The main objective of these congresses is to strengthen the ad gentes identity and missionary commitment of the Church in America. In the pontificate of Pope Francis, this objective is declined as the desire to announce the joy of the Gospel to all peoples, with a particular attention to the peripheries of today’s world and to the service of a more just, supportive and fraternal society.

The theme of  CAM 5 was “The joy of the Gospel, the heart of the prophetic mission, source of reconciliation and communion”, and its motto: “America is mission, the Gospel is joy”.

Sr. Regina da Costa Pedro, MSI who had participated in the Congress, now helps us to reflect on the most important missionary challenges in America.

What were the reflections on the mission had been highlighted in the Congress?

The main theme of the Congress was developed into six themes: Gospel, Joy, Mission and Prophecy, Reconciliation, Communion and Mission ad gentes.

All the reflections were very interesting, but I was particularly struck by that of the second day of Msgr. Santiago Silva Retamales, Chilean bishop on the theme: “Announcing the Gospel in today’s world”. He helped us to look at the two paradigms of the announcement: 1) Jesus announcing the Kingdom to the Jewish world 2) Paul announcing the Gospel to the Greek-Roman world. Looking at these two models, the Church of today is called to proclaim the Gospel of the Kingdom with the same style in which Jesus accomplished his mission and, looking at Paul, the first urban and cosmopolitan Christian we can find very modern ways for the evangelization of the contemporary world. In fact, Paul had walked amid the complexity and plurality, religious and cultural realities of the urban world of his era.

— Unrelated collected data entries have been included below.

Relaxed crystal structures

Pb2O(SeO4) (C2/m), relaxed in r2SCAN:
{"group": "C2/m", "cell": {"a": 14.094, "b": 5.75, "c": 7.209, "beta": 114.63}, "sites": [["Pb", "4i", 0.0186, 0, 0.2632], ["Pb", "4i", 0.3579, 0, 0.8894], ["Se", "4i", 0.3325, 0, 0.3404], ["O", "4g", 0, 0.2465, 0], ["O", "4i", 0.2091, 0, 0.3057], ["O", "4i", 0.4092, 0, 0.587], ["O", "8j", 0.1458, 0.2686, 0.7719]]}

LiPb2F5 (C2/m), relaxed in r2SCAN:
{"group": "C2/m", "cell": {"a": 13.662, "b": 5.305, "c": 7.312, "beta": 114.49}, "sites": [["Pb", "4i", 0.0274, 0, 0.2845], ["Pb", "4i", 0.3233, 0, 0.8862], ["Li", "4i", 0.3393, 0, 0.3485], ["F", "4g", 0, 0.2452, 0], ["F", "4i", 0.1913, 0, 0.2512], ["F", "4i", 0.4056, 0, 0.6204], ["F", "8j", 0.1428, 0.2487, 0.8122]]}

CsPb2F5 (I4/mcm), relaxed in r2SCAN:
{"group": "I4/mcm", "cell": {"a": 7.072, "c": 13.183}, "sites": [["Cs", "4a", 0, 0, 0.25], ["Pb", "8h", 0.1678, 0.6678, 0], ["F", "4c", 0, 0, 0], ["F", "16l", 0.1601, 0.6601, 0.3861]]}

CsPb2F5 (I4/mmm), relaxed in r2SCAN:
{"group": "I4/mmm", "cell": {"a": 4.731, "c": 13.843}, "sites": [["Cs", "2b", 0, 0, 0.5], ["Pb", "4e", 0, 0, 0.1675], ["F", "2a", 0, 0, 0], ["F", "8g", 0, 0.5, 0.1391]]}

Cs3Pb2F11 (I4/mmm), relaxed in r2SCAN:
{"group": "I4/mmm", "cell": {"a": 6.352, "c": 17.879}, "sites": [["Cs", "2b", 0, 0, 0.5], ["Cs", "4d", 0, 0.5, 0.25], ["Pb", "4e", 0, 0, 0.1198], ["F", "2a", 0, 0, 0], ["F", "4e", 0, 0, 0.2366], ["F", "16m", 0.2289, 0.2289, 0.1196]]}

CsPb2Cl5 (I4/mcm), relaxed in r2SCAN:
{"group": "I4/mcm", "cell": {"a": 8.145, "c": 15.046}, "sites": [["Cs", "4a", 0, 0, 0.25], ["Pb", "8h", 0.1675, 0.6675, 0], ["Cl", "4c", 0, 0, 0], ["Cl", "16l", 0.1547, 0.6547, 0.3766]]}

Rb3Pb2F11 (I4/mmm), relaxed in r2SCAN:
{"group": "I4/mmm", "cell": {"a": 6.081, "c": 17.372}, "sites": [["Rb", "2b", 0, 0, 0.5], ["Rb", "4d", 0, 0.5, 0.25], ["Pb", "4e", 0, 0, 0.1227], ["F", "2a", 0, 0, 0], ["F", "4e", 0, 0, 0.2425], ["F", "16m", 0.2389, 0.2389, 0.1228]]}
Relaxed structures: In0.8125Ga0.1875As/In0.0625Al0.3125Ga0.625As0.125Sb0.875 on InP(001)

Each layer is strained to the substrate's lattice, and an alloy is one quasirandom cell.

A superlattice of the two layers (Al9As26Ga18In21Sb22), relaxed in r2SCAN:
96
Lattice="8.3226 0 0 0 8.3226 0 0 0 37.2654" pbc="T T T"
Ga 4.196 4.211 0.808
In 8.29 4.21 0.768
In 4.188 8.279 0.775
In 8.275 8.272 0.815
As 2.17 4.181 2.185
As 6.155 4.269 2.302
As 2.091 8.312 2.305
As 6.207 8.201 2.424
In 2.12 2.124 3.796
In 6.204 2.11 3.811
In 2.109 6.206 3.828
Ga 6.195 6.195 3.848
As 8.222 6.223 5.242
As 0.006 2.084 5.31
As 4.158 2.177 5.427
As 4.244 6.143 5.361
Ga 4.177 4.173 6.848
In 8.308 4.171 6.85
In 8.304 8.299 6.847
In 4.174 8.307 6.855
As 2.181 4.172 8.291
As 6.141 4.158 8.315
As 6.233 0.004 8.434
As 2.085 8.319 8.409
In 2.122 2.123 9.94
In 6.207 2.121 9.945
In 2.12 6.207 9.929
In 6.204 6.203 9.934
As 0.001 6.221 11.438
As 8.317 2.097 11.471
As 4.174 2.174 11.586
As 4.161 6.156 11.555
Ga 4.176 4.184 13.006
In 8.305 4.176 13.04
In 4.176 8.31 13.044
In 8.299 8.302 13.011
As 2.198 4.165 14.441
As 6.123 4.248 14.517
As 2.069 0.003 14.564
As 6.243 8.22 14.639
In 6.203 2.111 16.045
Ga 6.192 6.194 16.038
In 2.131 2.124 16.065
In 2.122 6.203 16.064
As 8.212 6.122 17.452
As 8.319 2.19 17.562
As 4.267 6.236 17.596
As 4.178 2.086 17.7
In 8.293 8.287 18.95
Ga 4.202 4.188 19.024
Al 8.291 4.188 18.95
Al 4.201 8.298 18.981
Sb 2.07 4.201 20.539
Sb 6.261 4.174 20.627
Sb 2.163 8.287 20.62
Sb 6.171 8.308 20.701
Al 2.09 2.104 22.124
Ga 6.234 2.1 22.204
Al 2.092 6.22 22.221
Ga 6.23 6.22 22.255
Sb 0.015 2.088 23.739
Sb 4.148 2.088 23.756
Sb 0.002 6.236 23.817
Sb 4.159 6.231 23.843
Al 0.001 0.035 25.372
Ga 4.163 0.036 25.37
Ga 0.002 4.129 25.366
Ga 4.164 4.122 25.367
Sb 2.092 4.122 26.933
Sb 6.235 4.119 26.933
Sb 2.092 0.047 26.961
Sb 6.234 0.05 26.96
Ga 2.106 6.233 28.439
Ga 6.22 6.234 28.435
Ga 2.098 2.1 28.601
Ga 6.228 2.099 28.602
As 0.001 2.141 29.947
As 4.164 2.094 30.019
Sb 0.001 6.175 29.957
Sb 4.164 6.237 30.035
Al 4.163 0.125 31.497
Al 8.322 4.038 31.477
Ga 4.162 4.055 31.512
In 0.002 0.095 31.571
Sb 2.075 4.099 33.088
Sb 6.243 4.107 33.092
Sb 2.203 0.049 33.226
Sb 6.126 0.041 33.224
Al 2.114 6.195 34.675
Ga 6.192 6.195 34.674
Al 2.115 2.12 34.822
Ga 6.197 2.119 34.784
Sb 8.307 6.252 36.185
Sb 8.29 2.069 36.313
Sb 4.162 6.136 36.312
Sb 4.188 2.19 36.434

Relaxed structures: NiTe2

Films of NiTe2 with (10-10) faces were cut to different thicknesses. Each has the bulk's composition, and bare surfaces. The in-plane lattice was held at the bulk's, and all atoms relaxed.

The (10-10) surface of NiTe2 (P-3m1), 6.6 Å film, relaxed in PBEsol (VASP):
6
Lattice="3.8277 0 0 0 5.1484 0 0 0 18.5377" pbc="T T F"
Te 0 3.906 6.665
Ni 1.914 5.086 7.759
Te 0 1.365 8.462
Te 1.914 3.784 10.076
Ni 0 0.062 10.779
Te 1.914 1.243 11.873
Relaxed structures: SbNb2VO10

In SbNb2VO10, every V atom was replaced by P, As or Bi. Each began in the structure of SbNb2VO10, and the atoms and the lattice relaxed within its symmetry.

SbNb2PO10 (Pm), unstable to distortion according to a learned potential, relaxed in PBE (VASP):
{"group": "Pm", "cell": {"a": 4.991, "b": 3.446, "c": 12.007, "beta": 93.05}, "sites": [["Nb", "1a", 0.1028, 0, 0.609], ["Nb", "1a", 0.7855, 0, 0.3826], ["O", "1a", 0.0627, 0, 0.7668], ["O", "1a", 0.1367, 0, 0.4311], ["O", "1a", 0.4162, 0, 0.069], ["O", "1a", 0.7509, 0, 0.5592], ["O", "1a", 0.8338, 0, 0.2241], ["O", "1a", 0.8876, 0, 0.9767], ["O", "1b", 0.2666, 0.5, 0.6076], ["O", "1b", 0.3991, 0.5, 0.8834], ["O", "1b", 0.6202, 0.5, 0.3816], ["O", "1b", 0.7643, 0.5, 0.0971], ["P", "1a", 0.7365, 0, 0.0952], ["Sb", "1a", 0.2374, 0, 0.9167]]}

SbNb2AsO10 (Pm), unstable to distortion according to a learned potential, relaxed in PBE (VASP):
{"group": "Pm", "cell": {"a": 3.907, "b": 3.783, "c": 12.794, "beta": 91.14}, "sites": [["As", "1a", 0.7603, 0, 0.106], ["Nb", "1a", 0.2104, 0, 0.6081], ["Nb", "1a", 0.745, 0, 0.3934], ["O", "1a", 0.1918, 0, 0.754], ["O", "1a", 0.2161, 0, 0.4315], ["O", "1a", 0.2799, 0, 0.0712], ["O", "1a", 0.7355, 0, 0.5639], ["O", "1a", 0.7658, 0, 0.2426], ["O", "1a", 0.7697, 0, 0.9498], ["O", "1b", 0.2734, 0.5, 0.5986], ["O", "1b", 0.3099, 0.5, 0.8904], ["O", "1b", 0.6763, 0.5, 0.3928], ["O", "1b", 0.806, 0.5, 0.0904], ["Sb", "1a", 0.2599, 0, 0.9073]]}

SbNb2BiO10 (Pm), unstable to distortion according to a learned potential, relaxed in PBE (VASP):
{"group": "Pm", "cell": {"a": 3.899, "b": 3.889, "c": 13.406, "beta": 95.78}, "sites": [["Bi", "1a", 0.8573, 0, 0.1182], ["Nb", "1a", 0.2021, 0, 0.6019], ["Nb", "1a", 0.6277, 0, 0.393], ["O", "1a", 0.1455, 0, 0.4304], ["O", "1a", 0.2501, 0, 0.7413], ["O", "1a", 0.3548, 0, 0.045], ["O", "1a", 0.5905, 0, 0.2538], ["O", "1a", 0.692, 0, 0.566], ["O", "1a", 0.8173, 0, 0.925], ["O", "1b", 0.0079, 0.5, 0.1518], ["O", "1b", 0.2024, 0.5, 0.5909], ["O", "1b", 0.3091, 0.5, 0.8878], ["O", "1b", 0.6389, 0.5, 0.4054], ["Sb", "1a", 0.3043, 0, 0.8893]]}

SbNb2AsO10 (Pm), held on the lattice of SbNb2VO10, relaxed in r2SCAN (VASP):
{"group": "Pm", "cell": {"a": 3.82, "b": 3.756, "c": 12.842, "beta": 92.88}, "sites": [["As", "1a", 0.7722, 0, 0.1045], ["Nb", "1a", 0.2482, 0, 0.6093], ["Nb", "1a", 0.7609, 0, 0.3886], ["O", "1a", 0.2244, 0, 0.7553], ["O", "1a", 0.2384, 0, 0.4328], ["O", "1a", 0.2558, 0, 0.07], ["O", "1a", 0.7372, 0, 0.9508], ["O", "1a", 0.7682, 0, 0.5606], ["O", "1a", 0.7977, 0, 0.2389], ["O", "1b", 0.2149, 0.5, 0.8975], ["O", "1b", 0.32, 0.5, 0.6029], ["O", "1b", 0.6836, 0.5, 0.386], ["O", "1b", 0.7467, 0.5, 0.0957], ["Sb", "1a", 0.2319, 0, 0.9072]]}

SbNb2AsO10 (Pm), held on the lattice of SbNb2VO10, relaxed in PBE (VASP):
{"group": "Pm", "cell": {"a": 3.861, "b": 3.785, "c": 12.971, "beta": 92.54}, "sites": [["As", "1a", 0.7668, 0, 0.1066], ["Nb", "1a", 0.2636, 0, 0.6085], ["Nb", "1a", 0.7792, 0, 0.391], ["O", "1a", 0.2408, 0, 0.0695], ["O", "1a", 0.2488, 0, 0.7528], ["O", "1a", 0.2555, 0, 0.4321], ["O", "1a", 0.7258, 0, 0.9491], ["O", "1a", 0.783, 0, 0.5619], ["O", "1a", 0.8018, 0, 0.2422], ["O", "1b", 0.1738, 0.5, 0.8917], ["O", "1b", 0.3255, 0.5, 0.5997], ["O", "1b", 0.7009, 0.5, 0.0999], ["O", "1b", 0.7094, 0.5, 0.3901], ["Sb", "1a", 0.2252, 0, 0.9051]]}

Relaxed structures: Si5Ge2Sn3

In Si5Ge2Sn3, a fraction x of the Si atoms was replaced by Nb. Every composition used one cell of 10 atoms with 5 of these sites, and the atoms and the lattice relaxed.

Si5Ge2Sn3 (Cm), relaxed in RPBE (SIESTA):
{"group": "Cm", "cell": {"a": 21.945, "b": 4.171, "c": 5.911, "beta": 105.48}, "sites": [["Ge", "2a", 0.1073, 0.5, 0.1021], ["Ge", "2a", 0.2841, 0.5, 0.2757], ["Si", "2a", 0.01, 0.5, 0.2367], ["Si", "2a", 0.1125, 0, 0.8711], ["Si", "2a", 0.1965, 0.5, 0.4679], ["Si", "2a", 0.1998, 0, 0.6968], ["Si", "2a", 0.287, 0, 0.0447], ["Sn", "2a", 0.0125, 0, 0.5041], ["Sn", "2a", 0.3937, 0.5, 0.6156], ["Sn", "2a", 0.3966, 0, 0.9352]]}

Nb4SiGe2Sn3 (Imm2), unstable to distortion according to a learned potential, relaxed in RPBE (SIESTA):
{"group": "Imm2", "cell": {"a": 3.806, "b": 5.299, "c": 21.91}, "sites": [["Ge", "2a", 0, 0, 0.2885], ["Ge", "2a", 0, 0, 0.4589], ["Nb", "2b", 0, 0.5, 0.2898], ["Nb", "2b", 0, 0.5, 0.4451], ["Nb", "2b", 0, 0.5, 0.7119], ["Nb", "2b", 0, 0.5, 0.8716], ["Si", "2a", 0, 0, 0.8695], ["Sn", "2a", 0, 0, 0.6806], ["Sn", "2b", 0, 0.5, 0.053], ["Sn", "2b", 0, 0.5, 0.5813]]}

Among his considerations on what it means to evangelize in today’s world, I would like to highlight the need to start from a self-understanding of the Church in the light of the Second Vatican Council and of the Document of Aparecida (final document of the 5th General Conference of the Latin episcopate American and Caribbean, which took place in Aparecida, Brazil, from 13th  to 31st  May 2007). We (church) must recognize ourselves as a universal sacrament of salvation, an icon of the Trinity, a mystery of communion and mission that opens, with its gifts and ministries, at the service of humanity.

It is not possible to proclaim the Gospel in today’s world without the personal, ecclesial, pastoral and missionary conversion requested by Pope Francis and it is based on an encounter with Jesus Christ.

Speaking from the reality of the American continent, it is impossible to forget that among the interlocutors of this announcement we find the disfigured faces and bodies of humanity, which  interrogates the evangelizing action of our mission.

What are the most urgent missionary challenges in the future in America?

The challenges in the present and the future of America’s evangelization are many, and some had been touched more or less during the moments of the Congress. I mention two: the role of the laity and of the women in the Church and the opening to the mission ad gentes and ad extra.

In almost all the conference it was discussed about the responsibility of the laity and women, also citing the no. 497 of the Document of Aparecida, where it is said that it is impossible to speak of the new evangelization without a laity formed to work as a true protagonist in the Church. However, during the Congress, no laity or woman was ever spoken. The main conference were all done by bishops, except  only one conference by a Jesuit priest.

Another great challenge is the position of the Church in America with the mission ad gentes and ad extra.

The interventions, even if very rich in content, failed to take on the mission ad gentes and ad extra as a transversal axis of the whole Congress. It is a reflection on the difficulty of assuming the mission practically, understood in that sense, as a paradigm of all evangelizing action. It seems to me that going forth, the central category of the thought of Pope Francis, is restrained to the affirmation that everything is mission. When the mission loses its centrality as a founding category of a new way of being Church, we run the risk of speaking of mission without feeling the irrepressible need to go forth, to go beyond our own confines and meet the peripheries. To go beyond the confines of one’s group and movement, or beyond the borders of one’s own country or continent.

In this sense, it is worrying to see that nowadays Latin America, the continent with the most Catholics in the world, continues to receive more missionaries than those it sends outside its confines.